■ REQUIRED ACTION ■
Nothing beyond the line containing "center, on 1" should be printed; print each line exactly from the first line of the listing below through it.

= Beginning of Section =

formula, symmetry, system, method, remark, result, observed
Mg₃Y₂Au₄, No. 164, "(101̄0) facet, 12.3 Å thick film", r2SCAN, doubtful: the cell's symmetry or starting geometry may have kept it from a lower structure, work function 3.25 eV, -
Sr₂ScO₃Cl, No. 129, "(100) facet, 10.2 Å thick film", PBEsol, -, ionization energy 4.43 eV, -
ZnHg₃S₄, No. 186, -, r2SCAN, -, average electron effective mass 0.05 mₑ, -
tetradymite Bi₂Te₂S, -, -, RS-DDH, -, calculated widest band gap in the vicinity of the Fermi level 0.570 eV; calculated ε(lowest unoccupied) − ε(highest occupied) 0.570 eV, "band gap = 0.22 eV (polycrystal, from the Seebeck coefficient against temperature)"
Y₂Zn₈InGa, No. 71, -, r2SCAN, -, N(E) within ~0.4 eV of EF 0.321 states/eV per atom; mixing enthalpy with respect to Cmmm YZn₄Ga and Cmmm YZn₄In 3.712 meV atom⁻¹, -
Mg₂OsRuO₈, No. 3, -, HSE06, doubtful, calculated band gap 0.61 eV, -
Pt₂Ni, No. 139, -, r2SCAN+SOC, -, net spin moment 0.54 μ_B/atom, -
TiPt₂Se₃Te₃, No. 156, "Bi_Te center (site 3 of 3), on 1 of 12 sublattice sites", optPBE-vdW, doubtful: it includes the strain energy of another functional's geometry, substitution energy E_sub 0.21 eV, -
BaSrPt₂Ga₂, No. 164, "La_Ba center, on 1 of 4 sublattice sites", PBEsol, -, N(E) within ~0.4 eV of EF 0.647 states/eV per atom, -
Ca2Au2PSb, P3m1, "neutral Ca vacancy (site 1 of 2), 24-atom cell, from the pure elements", SCAN+rVV10, doubtful: it includes the strain energy of another functional's geometry, formation energy 3.79 eV, -
YSc₄CuS₈, No. 160, "Br_S center (next to 1 Cu and 3 Sc), on 1 of 16 sublattice sites", LDA, doubtful: it includes the strain energy of another functional's geometry, substitution energy E_sub 0.09 eV, -
Ir₈Ni₃, No. 12, "(001) facet, 9.3 Å thick film", PBEsol, -, work function 4.76 eV, -
SrSbO₂Cl, No. 63, -, SevenNet-0+D3(BJ) (machine-learned potential), -, average volume per atom 18.8 Å³ per atom, -
scandium arsenate, No. 63, -, SevenNet-l3i5 (machine-learned potential), -, incompressibility 75 GPa, -
Ga₄Al₂AsSb₅, No. 5, "(100) facet, 6.4 Å thick film", HSE06, -, calculated minimum direct band gap 0.619 eV, -
ScTlGeCl₆, No. 149, -, PET-OMat-S (machine-learned potential), without LO-TO splitting, highest optical phonon frequency at Γ 279 1/cm, -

Calculated properties

## Pb$_4$SnSe$_5$ (I4/mmm), -1.6% strain applied along the [001] axis
PET-OMAD-S (machine-learned potential) results
average volume per atom: 27.6 Å^3/atom

## TbCo12B6 (R-3m)
PBE results
average volume per atom: 9.9 Å^3/atom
DFT results

amorphous SiO2 with 4.1 Si-CH3 per nm², C atom (in a molecule with no bond to the surface; bonded to 3 C) of intact adsorbed benzaldehyde, coverage 0.69 per nm² by PBEsol ΔSCF on r2SCAN+rVV10 geometries (remark: its lab check passed, but had no case like this; one small patch, and a learned potential made the glass; at best metastable, as a reacted form is lower) → C 1s binding energy (referenced to the vacuum level of the adsorbate-free surface, calibrated to one measured line) 289.77 eV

DFT results

## Zr<sub>3</sub>W<sub>2</sub> [I4/mmm, no. 139], +1.6% uniaxial strain along [001]
DFT (LDA) results
volume per atom: 19 Å³/atom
Calculated properties

KN₃ (R3̄m), +4.5% shear strain between [1-100] and [11-20]; r2SCAN meta-GGA; lowest Γ-point phonon frequency excluding acoustic modes (imaginary reported as negative) 122.3 cm-1; average ε∞ 2.142; direction-averaged n(0) 1.464 [experimental value: unstrained KN3 (I4/mcm): electronic permittivity 2.3]
RuIrPbO6 (P312), at 8 GPa; PET-OMat-S (machine-learned potential); lowest Γ-point phonon frequency excluding acoustic modes (imaginary reported as negative) 65.08 cm-1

DFT results

cubic SnTiSrBaO₆ (space group #216) was studied in MACE-MPA-0 (machine-learned potential) (remark: doubtful: the cell and its end members may not have kept one structure), where its mixing energy relative to Ba₂TiSnO₆ and Sr₂TiSnO₆ in the Fm3̄m structure equals 5.213 meV/atom.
First-principles data

- Ga3P2Sb (P2/m): DFT-r2SCAN atomic volume 19.1 Å³ per atom
- Hf3ZrO8 (P1), +0.75% biaxial strain in the (001) plane: DFT-r2SCAN lattice parameter along the a axis 5.062 Å, unit-cell parameter b 5.092 Å, lattice constant c 5.213 Å, volumetric mass density 9.327 g/cm³, avg. NN distance rNN 2.064 Å, shortest center-to-vertex distance in the Hf coordination polyhedron 2.029 Å
- InGaSSe, sheet: DFT-PBE electron affinity 4.54 eV
- tantalum oxide Ta2O5 (Cm): DFT-r2SCAN atomic volume 12.9 Å³ per atom; vs experimental value: Ta2O5 (Pmmm): volume = 12.73 Å³/atom (diffraction)
- Cd6SSe5 (P3m1): PET-MAD-S 1.6 (machine-learned potential) VRH shear modulus G 16.23 GPa, Young's modulus (Voigt–Reuss–Hill average) 43.96 GPa, elastic stiffness constant C11 73.90 GPa, elastic stiffness constant C12 39.95 GPa, elastic stiffness constant C13 36.48 GPa, elastic stiffness constant C33 78.04 GPa
- tantalum vanadium nitride TaV6N7 (R-3): DFT-PBEsol volumetric mass density 7.833 g/cm³, avg. NN distance rNN 1.945 Å, lattice parameter along the a axis 7.775 Å, lattice constant c 7.103 Å, average V-site bond length (6 nearest neighbors) 2.070 Å
- TaTe2 (R-3m), +3% uniaxial strain along [11-20]: r2SCAN+rVV10 lowest ω_opt(Γ) (< 0 if imaginary) 111.6 cm⁻¹
- hafnium telluride HfTe2 (P63/mmc): DFT (LDA) (remark: without LO-TO splitting) highest Γ-point phonon frequency 187 cm⁻¹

{"formula": "AgBiSeBr2", "sg": "C2/m", "xc": "HSE06+D3", "energy of formation [eV/atom]": -0.51}
{"formula": "KFeO3", "sg": "Fd-3m", "xc": "DFT-PBE", "density [g/cm³]": 3.79, "energy above competing phases [meV/atom]": 184, "cohesive energy [eV/atom]": 4.22, "states at Fermi level [per eV per atom]": 0.02}
{"formula": "Mn2CoSb", "sg": "F-43m", "xc": "DFT-PBE", "energy of formation [eV/atom]": 0.09}
{"formula": "Hf2Zr2Al3", "sg": "P6/mmm", "xc": "DFT-PBE", "theoretical band gap [eV]": 0.00}
{"formula": "IrTe2Cl", "sg": "P21/c", "xc": "r²SCAN+rVV10", "volume [Å³/atom]": 25.1}
{"formula": "ScBeSi", "sg": "P63/mmc", "xc": "DFT-r2SCAN", "volume [Å³/atom]": 15.1}
{"formula": "Y2NbBe4S", "sg": "R-3m", "case": "element: Be", "xc": "PBEsol, harmonic", "root-mean-square displacement of Be along one axis at 298 K by PBEsol [Å]": 0.080}
{"formula": "CuPtF6", "sg": "I4/m", "expt.": "CuPtF6 (P-1): volume = 12.28 Å³/atom (diffraction)", "xc": "DFT-r2SCAN", "volume [Å³/atom]": 14.0}
{"formula": "LiRh2B2", "sg": "Fddd", "xc": "DFT-PBE", "energy of formation [eV/atom]": -0.30}
{"formula": "AgMnO2", "sg": "C2/m", "xc": "DFT-PBE", "net moment [μB/atom]": 0.00}
{"formula": "Na5Li2Mn3Se10", "sg": "C2/m", "xc": "DFT-r2SCAN", "energy of formation [eV/atom]": -0.96}
{"formula": "Bi2Hg3S2Cl8", "sg": "C2/m", "expt.": "Bi2Hg3S2Cl8 (monoclinic): density = 5.744 g/cm³ (calculated from X-ray cell)", "xc": "DFT-PBE", "density [g/cm³]": 5.30, "energy above competing phases [meV/atom]": -1, "cohesive energy [eV/atom]": 2.30}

= End of Section =

■ RESULT OF THE EXERCISE ■
formula, symmetry, system, method, remark, result, observed
Mg₃Y₂Au₄, No. 164, "(101̄0) facet, 12.3 Å thick film", r2SCAN, doubtful: the cell's symmetry or starting geometry may have kept it from a lower structure, work function 3.25 eV, -
Sr₂ScO₃Cl, No. 129, "(100) facet, 10.2 Å thick film", PBEsol, -, ionization energy 4.43 eV, -
ZnHg₃S₄, No. 186, -, r2SCAN, -, average electron effective mass 0.05 mₑ, -
tetradymite Bi₂Te₂S, -, -, RS-DDH, -, calculated widest band gap in the vicinity of the Fermi level 0.570 eV; calculated ε(lowest unoccupied) − ε(highest occupied) 0.570 eV, "band gap = 0.22 eV (polycrystal, from the Seebeck coefficient against temperature)"
Y₂Zn₈InGa, No. 71, -, r2SCAN, -, N(E) within ~0.4 eV of EF 0.321 states/eV per atom; mixing enthalpy with respect to Cmmm YZn₄Ga and Cmmm YZn₄In 3.712 meV atom⁻¹, -
Mg₂OsRuO₈, No. 3, -, HSE06, doubtful, calculated band gap 0.61 eV, -
Pt₂Ni, No. 139, -, r2SCAN+SOC, -, net spin moment 0.54 μ_B/atom, -
TiPt₂Se₃Te₃, No. 156, "Bi_Te center (site 3 of 3), on 1 of 12 sublattice sites", optPBE-vdW, doubtful: it includes the strain energy of another functional's geometry, substitution energy E_sub 0.21 eV, -
BaSrPt₂Ga₂, No. 164, "La_Ba center, on 1 of 4 sublattice sites", PBEsol, -, N(E) within ~0.4 eV of EF 0.647 states/eV per atom, -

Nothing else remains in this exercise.